** Instructions for the task **
Below this line is the material. Write out only its lines from the one containing "geometry | 2.71 |" through the one containing "GGA-PBE | - | 4.22 |", both kept, exactly.

** Dataset entries **
First-principles data

| Formula | Symmetry | Case | Functional | Remark | Formation energy [eV] |
|---|---|---|---|---|---|
| Ti2Al5 | R-3m | neutral Al-on-Ti antisite, 28-atom cell, Ti-rich | MACE-MPA-0 (machine-learned potential) | - | -0.55 |
| Sn2CGe | R3m | neutral Sn-on-Ge antisite, 28-atom cell, from the pure elements | PBE+D3(BJ) | doubtful: it includes the strain energy of another functional's geometry | 0.78 |
| Pb3SSeTe | P3m1 | neutral Pb vacancy (next to 3 S and 3 Se), 24-atom cell, from the pure elements | GGA-PBEsol | doubtful: it includes the strain energy of another functional's geometry | 2.24 |
| YHfFe4 | F-43m | neutral Fe vacancy, 24-atom cell, from the pure elements | GGA-PBEsol | - | 2.85 |
| Nb2W2CN3 | Pm, no. 6 | neutral interstitial hydrogen atom, 24-atom cell, from the pure elements | r²SCAN | - | 1.39 |
| In3AlAs4 | R3m | neutral Al-on-As antisite (site 4 of 4), 32-atom cell, from the pure elements | LAK | doubtful: it includes the strain energy of another functional's geometry | 2.71 |
| LaBiI6 | - | neutral vacant bismuth site in a sheet, 32-atom cell, from the pure elements | GGA-PBE | - | 4.22 |
| HfGeO4 | Cmmm, no. 65 | neutral vacant hafnium site, 48-atom cell, from the pure elements | SevenNet-l3i5 (machine-learned potential) | - | 15.18 |
| ordered In0.5Ga0.5N | R3m, no. 160 | neutral native indium interstitial, 28-atom cell, from the pure elements | LDA | doubtful: it includes the strain energy of another functional's geometry | 5.10 |
| K2SbNbO6 | Pmm2, no. 25 | neutral vacant potassium site, 40-atom cell, from the pure elements | r²SCAN | - | 5.02 |
| Hf2Ti4C3N3 | Cm, no. 8 | neutral vacant hafnium site (next to 2 C and 4 N), 36-atom cell, from the pure elements | r²SCAN | - | 4.99 |
| RuCo3Si4 | R3, no. 146 | neutral cobalt antisite on the ruthenium site, 32-atom cell, from the pure elements | GGA-PBEsol | - | -0.21 |
| ordered Ge1.5Si1.5N4 | P-6, no. 174 | neutral vacant germanium site, 28-atom cell, from the pure elements | GGA-PBEsol | - | 9.52 |
| GaAlO3 | R3, no. 146 | neutral vacant gallium site (6-fold site), 40-atom cell, from the pure elements | r²SCAN | doubtful: it includes the strain energy of another functional's geometry | 10.26 |
| K2NaCl3 | P-3m1, no. 164 | neutral vacant potassium site, 24-atom cell, from the pure elements | GGA-PBE | - | 5.10 |
| ZnHgSeTe | R3m, no. 160 | neutral vacant mercury site, 28-atom cell, from the pure elements | PET-OMAD-S+D3(BJ) (machine-learned potential) | - | 0.38 |
| Sc2ZrAs2Se2 | Pmmm, no. 47 | neutral native selenium interstitial, 28-atom cell, from the pure elements | GGA-PBEsol | - | -0.10 |
| A15 Mo3Al | - | neutral vacant molybdenum site, 32-atom cell, Al-rich | PET-OMat-S (machine-learned potential) | - | 2.81 |
| Ge3N4 | P31c | neutral N vacancy (site 2 of 4), 28-atom cell, Ge-rich | r²SCAN | - | 2.93 |
| thiospinel ZnCo2S4 | - | neutral native cobalt interstitial, 28-atom cell, from the pure elements | GGA-PBEsol | - | 1.39 |
| MoSSe | P-6m2, no. 187 | neutral vacant selenium site, 24-atom cell, from the pure elements | optB86b-vdW | doubtful: it includes the strain energy of another functional's geometry | 2.76 |
| GeSi6C6Sn | Cm | neutral Si vacancy (site 3 of 6), 42-atom cell, from the pure elements | PET-MAD-S 1.6 (machine-learned potential) | - | 7.20 |
| SnSiS2Se2 | Pm | neutral S vacancy (next to 1 Si and 2 Sn), 24-atom cell, from the pure elements | PBE+D3 | - | 1.42 |
| graphite (C) | P63/mmc, no. 194 | neutral interstitial oxygen atom, 36-atom cell, from the pure elements | rev-vdW-DF2 | - | 2.27 |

Simulation summary

r²SCAN predicts that Nb2Sb4Si4TaW [I4mm] has a bulk modulus of 147 GPa.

Simulation summary

We ran harmonic transition-state theory on optB88-vdW//rev-vdW-DF2 on the reaction RuCp2* + O* → Ru(Cp)* + cyclo[CH(O)CHCHCHCH]* on Ru(0001) (remark: the same calculation in rev-vdW-DF2 missed its lab check on barriers; the path may rise further; only an estimate, as no saddle converged) and found that its log10 of the forward rate constant in s⁻¹ (200 °C, per site at unit coverages) is -0.5, its log10 of the forward rate constant in s⁻¹ (300 °C, per site at unit coverages) is 1.7, its log10 of the forward rate constant in s⁻¹ (400 °C, per site at unit coverages) is 3.3 and its log10 of the backward rate constant in s⁻¹ (300 °C, per site at unit coverages) is -5.4.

Co3NbGe2 in P63/mmc | r²SCAN | net magnetic moment: 0.08 μB per atom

crystal  space group  case  functional  remark  result
vapor-phase elimination of atomic H from BH₂(SiH₃) to give BH(SiH₃)  -  -  r2SCAN-D4//ωB97X-D3(BJ)  not checked against measurements  bond dissociation energy at 0 K 4.11 eV
gas-phase reaction Ir(allyl)(CO)2 + H2 → IrH(CO)2 + propene  -  -  ωB97M(2)//PBE0-D3(BJ)  not checked against measurements  reaction enthalpy at 298 K 143.5 kJ/mol
clean copper (111) surface  -  ordered monolayer of the thiol C12H23F3S (R-SH → RS* + ½ H2, R = 12,12,12-trifluorododecyl), Γ = 3.64 molecules nm⁻², 1/cell  optB88-vdW on rev-vdW-DF2 geometries  not checked against measurements; without the metal adatoms that real thiolates bind  reaction energy per molecule (from the uncoated surface and the gas, negative if favourable) -2.51 eV
dissociative electron attachment to gas-phase SO₂H₂ yielding HSO₂⁻ + H  -  -  ωB97M-V//ωB97X-D3(BJ)  not checked against measurements  thermochemical threshold energy at 0 K 0.36 eV
gallium monoarsenide  F4̄3m  uniaxial tension along [100] superimposed on a constant hydrostatic tensile stress of 2 GPa, other stress components relaxed, stress and strain relative to the hydrostatic state  DFT (r2SCAN)  on a k-mesh that may miss the band edges  calculated band gap (at 12.5% tensile strain) 0.00 eV; calculated band gap (at 15% tensile strain) 0.00 eV; calculated band gap (at 17.5% tensile strain) 0.00 eV; calculated band gap (at 20% tensile strain) 0.00 eV; calculated band gap (at 22.5% tensile strain) 0.00 eV; calculated band gap (at 25% tensile strain) 0.00 eV
180° domain wall on the (112̄0) plane in wurtzite Zn₀.₈₃₃Ca₀.₁₆₇O  -  armchair inversion domain boundary, single random configuration of 240 sites  r2SCAN on r2SCAN+rVV10 geometries  not checked against measurements  wall energy 163 mJ/m²; mean barrier for the wall to move one step, held flat 110 mJ/m²
the gas-phase dissociative ionization e⁻ + AlOF2 → AlOF + F⁺ + 2 e⁻  -  -  r2SCAN-D4//ωB97X-D3(BJ)  not checked against measurements  thermochemical threshold energy at 0 K 22.54 eV
AgO  P42/mmc  r2SCAN structure  HSE06 + Boltzmann transport with a constant mean free path  the same calculation in r2SCAN missed its lab check  apparent carrier density from the size of the mean Hall coefficient at 295 K 3.81 ×10²² cm⁻³; Hall mobility at 295 K per nm of mean free path 0.830 cm²/(V s)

Q: What does TPSSh give for GeInSbSe in P3m1?
A: The calculated band gap is 0.65 eV.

DFT results

Q: What does LDA give for As substituting for S in WSTe in F-43m (1 in 16) (remark: doubtful: it includes the strain energy of another functional's geometry)?
A: The energy of substitution is 1.76 eV.

Task: estimate the OFR2 result for an In-on-Tl substitution in AgCl6Li2Tl in R3, rhombohedral (1 in 4) (remark: doubtful: it includes the strain energy of another functional's geometry).
Answer: energy of substitution -1.83 eV

Q: What does PET-MAD-S 1.6 (machine-learned potential) give for Cd substituting for In (site 1 of 2) in Pd12In3Sn in P4/mmm (1 in 6)?
A: The energy of substitution is 0.74 eV.

Q: What does HSE06 give for a P-on-Te substitution (site 1 of 2) in Ag2Ga2STe3 in C2, monoclinic (1 in 12) (remark: doubtful: it includes the strain energy of another functional's geometry)?
A: The energy of substitution is 1.32 eV.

Calculated properties

Hg2ZnSe3 (P-3m1) was studied in rSCAN (remark: doubtful: it includes the strain energy of another functional's geometry), where its formation enthalpy equals -0.26 eV atom⁻¹.
Within HISS, C₂Ge₁₃Si (Cm) (-3% uniaxial strain along [001]) is found to have a strain energy of 9.331 meV per atom and an axial stress under uniaxial loading (tensile positive) of -5.317 GPa.
Within LDA, HfZr2S5Te (P1) (+2% biaxial strain in the (001) plane) is found to have a theoretical minimum direct band gap of 1.124 eV.
AlAs₃Ga₃P (P3m1) was studied in r2SCAN, where its formation enthalpy equals -0.50 eV atom⁻¹.
C₄NbTa₃ (Fmm2) (on the lattice of NbW3C4) was studied in HSE06, where its D(E) averaged from about 0.2 eV below to about 0.2 eV above E_F equals 0.569 states/eV per atom.
Within PBEsol, Zn5HgS4Se2 (P3m1) is found to have a formation enthalpy of -0.64 eV atom⁻¹.
Within r2SCAN+D3(BJ), C₁₀H₁₂N₂O₈S₂ (P1̄) (at 1 GPa) is found to have an atomic volume of 9.6 Å³/atom. In experiments on C10H12N2O8S2 (P-1) at ambient pressure, the volume is 10.53 Å³/atom (diffraction).
Cu₄Zn₃ (Immm) (at 5 GPa) was studied in HSE06, where its D(E) averaged from about 0.2 eV below to about 0.2 eV above E_F equals 0.228 states/eV per atom.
{"compound": "Fe3Co2Al3", "space_group": "#160", "method": "r²SCAN", "volume per atom [Å3/atom]": 11.6}
{"compound": "Ta4BTe5", "space_group": "#12", "method": "r²SCAN", "Ta 5d electron count per atom (filled states)": 4.0, "barycentre of the filled part of the Ta 5d band referenced to the Fermi energy [eV]": -2.96, "B 2p electron count per atom (filled states)": 2.7, "barycentre of the filled part of the B 2p band referenced to the Fermi energy [eV]": -3.66, "Te 5s electron count per atom (filled states)": 1.8, "barycentre of the filled part of the Te 5s band referenced to the Fermi energy [eV]": -11.65}
{"compound": "cubic perovskite BaZrO3", "method": "GW (G0W0@r2SCAN)", "calculated Eg (direct) [eV]": 5.47, "VBM quasiparticle weight Z": 0.76, "QP renormalization factor Z_CBM": 0.82, "calculated energy gap including spin-orbit interaction [eV]": 5.13, "calculated min. direct gap (incl. SOC) [eV]": 5.41, "measured": "smallest direct gap 5.3 eV (cubic perovskite, Γ-Γ), band gap 5.0 eV (perovskite, powder, optical spectroscopy)"}
{"compound": "SrLa2In6", "space_group": "#191", "method": "r²SCAN", "shear modulus μ [GPa]": 31.0, "Young modulus [GPa]": 76.6, "Poisson ratio (ν)": 0.23, "crystallographic density Dx [g/cm³]": 6.75, "bulk modulus B [GPa]": 44.3, "A^U": 1.6}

First-principles data

gallium mononitride (GaN), V(Ga)–Fe(Ga) pair, charge -2, spin 3, about C1 symmetry, nucleus: Fe with 4 N at 1.84 to 2.00 Å, part of the defect and with the most spin by PBEsol on HSE06 geometries (remark: transition-metal guests' couplings missed their lab check; not a gapped ground state in this method; the orbital term is left out, and may be large) => A_iso(⁵⁷Fe) -8.05 MHz, axial component T of the ⁵⁷Fe hyperfine tensor (A∥ = a_iso + 2T) -0.36 MHz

Calculated properties

With harmonic transition-state theory on optB88-vdW//rev-vdW-DF2, we obtain for the surface reaction CH$_2$C(ads) → CH$_2$(ads) + C(ads) on Si-terminated IrSi(011) (lattice constants b < a < c) (remark: the same calculation in rev-vdW-DF2 missed its lab check on barriers; the barrier may be too low, as DFT didn't follow the whole path) a log10 of the forward rate constant in s⁻¹ (200 °C) of -7.6, a log10 of the forward rate constant in s⁻¹ (300 °C) of -4.0, a log10 of the forward rate constant in s⁻¹ (400 °C) of -1.4 and a log10 of the backward rate constant in s⁻¹ (300 °C, per site at unit coverages) of 6.9.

** Reply **
| In3AlAs4 | R3m | neutral Al-on-As antisite (site 4 of 4), 32-atom cell, from the pure elements | LAK | doubtful: it includes the strain energy of another functional's geometry | 2.71 |
| LaBiI6 | - | neutral vacant bismuth site in a sheet, 32-atom cell, from the pure elements | GGA-PBE | - | 4.22 |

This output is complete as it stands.